DOTS detects foreground objects in a camera view by performing a foreground segmentation consisting of a pixel-level background modeling and a feature-level subtraction approach. It incorporates an efficient greedy-search approach for tracking multiple people through occlusion. In our installation, cameras are mounted near the ceiling with oblique downward views. We measured the location of each camera in three dimensions. We also estimated pan, tilt, yaw, and field of view by matching up well-known points in the world (e.g., corners of walls) with their views in a camera. Our system uses calibrated camera information and a model of the building geometry to estimate each object's position given the bounding box associated with the object. Once objects are tracked in single-camera views, camera handoff determines the likelihood that multiple tracks result from the same object. In our surveillance system, people may pass from one camera view to another through "blind" regions in which they cannot be seen. In those cases, previously learned times between cameras are used to match tracks.
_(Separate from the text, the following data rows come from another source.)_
RPBE ΔSCF on r2SCAN+rVV10 geometries run on Ir(111) with a quarter monolayer of O adsorbed at fcc hollows in a (2×2) pattern, surface Ir atom (bonded to 9 Ir, and to O of the adsorbate; 1.2 Å below the adsorbate-free surface's top heavy atom; Ir-Ir 2.66 to 2.75 Å, Ir-adsorbate O 2.05 Å) beside reacted acetic acid (split into C2H3O (on Ir and O) and OH (on Ir)), coverage 0.98 per nm² (remark: other products may be lower) finished: binding energy Eb of the iridium 4f7/2 level with respect to the Fermi energy after calibration to one experimental line = 60.63 eV, Ir 4f7/2 core-level shift with respect to the substrate line = -0.18 eV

unsaturated Si bond (backing atoms Ge, Ge, Si) in the vicinity of the boundary between HfO2/SiO2 and Si0.75Ge0.25(001) constrained to the Si in-plane lattice parameter, 0.6 Å into the Si0.75Ge0.25 from interface 4, the lower (001) face of Si0.75Ge0.25 against SiO2, total charge +1, reaction: Si-H → bare Si + H in a nearby bond | HISS + transition-state theory with a kT/h prefactor (remark: one path at one site in one model; the same calculation in HSE06 missed its lab check) | log10 of the backward rate constant in s⁻¹, including ZPE correction, at 125 °C 3.4 | log10 of the backward rate constant in s⁻¹, including ZPE correction, at 400 °C 7.5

| Formula | Case | Method | Remark | Result |
|---|---|---|---|---|
| reaction SiH2F* → SiHF* + H* on Ru/Si-terminated CsCl-type RuSi(110) | - | RPBE//rev-vdW-DF2 | - | forward barrier Ea,fwd, referenced to the adsorbed reactant 0.60 eV |
| the reaction Mo(CH2CHCH2)Cp(CO)2* → Mo(CH2CHCH2)Cp(CO)* + CO* on Mo(110) precovered with 1.1 (Cp) per nm² | 1.75 nm² cell | RPBE//rev-vdW-DF2 | it may split as it lands | forward barrier Ea,fwd, referenced to the adsorbed reactant 0.31 eV |
| the reaction RuH(PF3)3* → RuH(PF3)2* + PF3* on Ru(0001) | - | optB88-vdW//rev-vdW-DF2 | the same calculation in rev-vdW-DF2 missed its lab check; an earlier saddle may be higher | forward barrier Ea,fwd, referenced to the adsorbed reactant 0.40 eV |
| H–O bond scission of OH* to H* + O* over the Si termination of TaSi2(10-12) | - | rev-vdW-DF2 | this method missed its lab check | forward barrier Ea,fwd, referenced to the adsorbed reactant 0.78 eV |
| surface reaction SiH3CH2CHCH2* → SiH2CH2CHCH2* + H* on the Si-terminated MnP-type RhSi(011) surface (axes b < a < c) | - | optB88-vdW//rev-vdW-DF2 | the same calculation in rev-vdW-DF2 missed its lab check; it probably has a faster way to split; the saddle is mainly another motion than the bond's breaking | forward barrier Ea,fwd, referenced to the adsorbed reactant 0.22 eV; saddle-point energy with respect to the gaseous reactant -0.89 eV |
| SiF* dissociation to F* + Si* over Si-terminated NbSi2(10-12) | - | RPBE//rev-vdW-DF2 | the surface itself rearranges | forward barrier Ea,fwd, referenced to the adsorbed reactant 1.42 eV |
| surface reaction CH3CH_ads → CH3_ads + CH_ads at the N/Ti-terminated (100) surface of TiN | - | r²SCAN+rVV10//rev-vdW-DF2 | the same calculation in rev-vdW-DF2 missed its lab check | forward barrier Ea,fwd, referenced to the adsorbed reactant 1.37 eV |
| Br atom transfer from adsorbed MoBr4 to the Si-terminated (112) surface of tetragonal MoSi2, leaving MoBr3* | - | optB88-vdW//rev-vdW-DF2 | the same calculation in rev-vdW-DF2 missed its lab check; it probably has a faster way to split | forward barrier Ea,fwd, referenced to the adsorbed reactant 0.04 eV; saddle-point energy with respect to the gaseous reactant -2.93 eV |
| reaction cyclo[CH2CH2CHCHCH]* → CpH* + H* on Mo/N-terminated β-Mo2N(001) | - | RPBE//rev-vdW-DF2 | - | forward barrier Ea,fwd, referenced to the adsorbed reactant 0.39 eV |
| bond scission in CHCCHCHC* to give CHCCH* and CHC* on the N-terminated ε-TaN(10-11) slab | - | r²SCAN+rVV10//rev-vdW-DF2 | the same calculation in rev-vdW-DF2 missed its lab check; the barrier may be far too high, as the path may not begin at the reactant's lowest pose | forward barrier Ea,fwd, referenced to the adsorbed reactant 1.35 eV |
| *CH3NC(CH3)NCH → *CH3NC(CH3)NC + *H on the Co/Si-terminated CoSi(100) facet | - | rev-vdW-DF2 | this method missed its lab check; the saddle has no imaginary mode on a rigid slab; a much lower path may exist | forward barrier Ea,fwd, referenced to the adsorbed reactant 1.07 eV |
| transfer of the acetylacetonate ligand from adsorbed Al(CH3CH(CH2)CH3)2(acac) to the Al/Ni-terminated NiAl(110) surface to leave adsorbed Al(CH3CH(CH2)CH3)2 | acac: acetylacetonate | RPBE//rev-vdW-DF2 | only an estimate, as no saddle converged; the reactant is unbound in this method, so this means little | forward barrier Ea,fwd, referenced to the adsorbed reactant 0.82 eV |
| dissociation of adsorbed Al(N(CH3)2)2(Cp) into adsorbed Al(N(CH3)2)2 and adsorbed Cp on Al/Sc-terminated Al3Sc(111) | - | optB88-vdW//rev-vdW-DF2 | the same calculation in rev-vdW-DF2 missed its lab check | forward barrier Ea,fwd, referenced to the adsorbed reactant 0.30 eV; saddle-point energy with respect to the gaseous reactant -1.96 eV |
| reaction Rh(acac)(cod)* → Rh(acac)* + cod* on Rh(111) precovered with 3.8 NH per nm² | 1.57 nm² cell, acac: acetylacetonate, cod: 1,5-cyclooctadiene | optB88-vdW//rev-vdW-DF2 | the same calculation in rev-vdW-DF2 missed its lab check on clean surfaces' barriers; DFT didn't follow the whole path | forward barrier Ea,fwd, referenced to the adsorbed reactant 2.07 eV; saddle-point energy with respect to the gaseous reactant 0.04 eV |
| reaction Hf(CH3NCH2)(N(CH3)2)* → Hf(N(CH3)2)* + CH3NCH2* on Si-terminated HfSi(210) (axes b < c < a) | - | r²SCAN+rVV10//rev-vdW-DF2 | the same calculation in rev-vdW-DF2 missed its lab check | forward barrier Ea,fwd, referenced to the adsorbed reactant 1.91 eV |
| surface reaction Al(C2H5)Cl_ads → AlCl_ads + C2H5_ads at the Al/Co-terminated (110) surface of CoAl | - | r²SCAN+rVV10//rev-vdW-DF2 | the same calculation in rev-vdW-DF2 missed its lab check; the slab's lower magnetic state isn't used | forward barrier Ea,fwd, referenced to the adsorbed reactant 0.33 eV |
| the reaction CHCCHCCH* → CHCCHCC* + H* on Al/Ir-terminated IrAl(110) | - | rev-vdW-DF2 | this method missed its lab check; a much lower path may exist | forward barrier Ea,fwd, referenced to the adsorbed reactant 1.25 eV |
| reaction cyclo[CH(SiCl3)CHCHCHCH]* → (Cp)* + SiCl3* on Si-terminated NiSi2(111) | - | rev-vdW-DF2 | this method missed its lab check | forward barrier Ea,fwd, referenced to the adsorbed reactant 1.43 eV; saddle-point energy with respect to the gaseous reactant -0.06 eV |
| reaction Ni(cyclo[C(CHCH3)CHCHCHCH])(EtCp)* → Ni(EtCp)* + cyclo[C(CHCH3)CHCHCHCH]* on Ni/Si-terminated NiSi(111) | - | optB88-vdW//rev-vdW-DF2 | the same calculation in rev-vdW-DF2 missed its lab check; the barrier may be far too high, as the path may not begin at the reactant's lowest pose | forward barrier Ea,fwd, referenced to the adsorbed reactant 0.32 eV |
| Ir(CH2CHCH2)2(CH2CCH2)(a) → Ir(CH2CHCH2)2(a) + CH2CCH2(a) on the iridium (111) surface | - | rev-vdW-DF2 | this method missed its lab check; only an estimate, as no saddle converged; further bonds break past the saddle | forward barrier Ea,fwd, referenced to the adsorbed reactant 0.05 eV |
| elementary step SiCl2F* → SiCl2* + F* over the silicon-terminated (021) facet of C49-phase TiSi2 (axis convention a < c < b) | - | RPBE//rev-vdW-DF2 | - | forward barrier Ea,fwd, referenced to the adsorbed reactant 0.84 eV |
| elementary step NHNH* + * → NHN* + H* on Ni(111) | - | optB88-vdW//rev-vdW-DF2 | the same calculation in rev-vdW-DF2 missed its lab check | forward barrier Ea,fwd, referenced to the adsorbed reactant 1.06 eV; saddle-point energy with respect to the gaseous reactant -0.81 eV |
| CH3CH(CH2)CH3 ligand loss from Al(CH3CH(CH2)CH3)(Me-amd)* to give Al(Me-amd)* and CH3CH(CH2)CH3* on the Al/Rh termination of RhAl(110) | Me-amd: N,N'-dimethylacetamidinate | r²SCAN+rVV10//rev-vdW-DF2 | the same calculation in rev-vdW-DF2 missed its lab check | forward barrier Ea,fwd, referenced to the adsorbed reactant 0.55 eV |
| *CH3NH2 → *CH2NH2 + *H on the Co/Si-terminated CoSi2(110) facet | - | r²SCAN+rVV10//rev-vdW-DF2 | the same calculation in rev-vdW-DF2 missed its lab check | forward barrier Ea,fwd, referenced to the adsorbed reactant 1.08 eV; saddle-point energy with respect to the gaseous reactant -0.25 eV |
| surface reaction Ti(CH3CH(CH2)CH3)Br3(ads) → TiBr3(ads) + CH3CH(CH2)CH3(ads) on Al-terminated Al3Ti(110) | - | rev-vdW-DF2 | this method missed its lab check | forward barrier Ea,fwd, referenced to the adsorbed reactant 0.41 eV |
| I atom transfer from adsorbed WOI4 to the Si-terminated (112) surface of tetragonal WSi2, leaving WOI3* | - | rev-vdW-DF2 | this method missed its lab check; the surface itself rearranges | forward barrier Ea,fwd, referenced to the adsorbed reactant 0.16 eV; saddle-point energy with respect to the gaseous reactant -3.51 eV |
| H atom transfer from adsorbed CH2OH to the Si-terminated Mo5Si3(110) surface, leaving CHOH* | - | optB88-vdW//rev-vdW-DF2 | the same calculation in rev-vdW-DF2 missed its lab check; the barrier may be too low, as DFT didn't follow the whole path | forward barrier Ea,fwd, referenced to the adsorbed reactant 0.71 eV |
| the reaction HCN* → CN* + H* on Al-terminated Al3Ta(110) | - | r²SCAN+rVV10//rev-vdW-DF2 | the same calculation in rev-vdW-DF2 missed its lab check | forward barrier Ea,fwd, referenced to the adsorbed reactant 1.08 eV; saddle-point energy with respect to the gaseous reactant -0.30 eV |
| the reaction SiHF* → SiF* + H* on Ni-terminated δ-Ni2Si(100) (axes b < a < c) | - | optB88-vdW//rev-vdW-DF2 | the same calculation in rev-vdW-DF2 missed its lab check | forward barrier Ea,fwd, referenced to the adsorbed reactant 0.27 eV |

DOTS is an integrated system for office video surveillance. It combines an infrastructure for recording network video cameras with a video analysis component for detecting events and tracking people, and a user interface that can quickly access recorded and live video. DOTS uses the results of the video analysis to guide users' attention to interesting events for more effective monitoring in systems with many video streams. We gained a better understanding of issues in video surveillance through the year of DOTS' deployment in our office. We improved our analysis methods and the user interface, but additional work remains. For example, we are working on detecting higher-level events such as unusual behavior, fights or falls.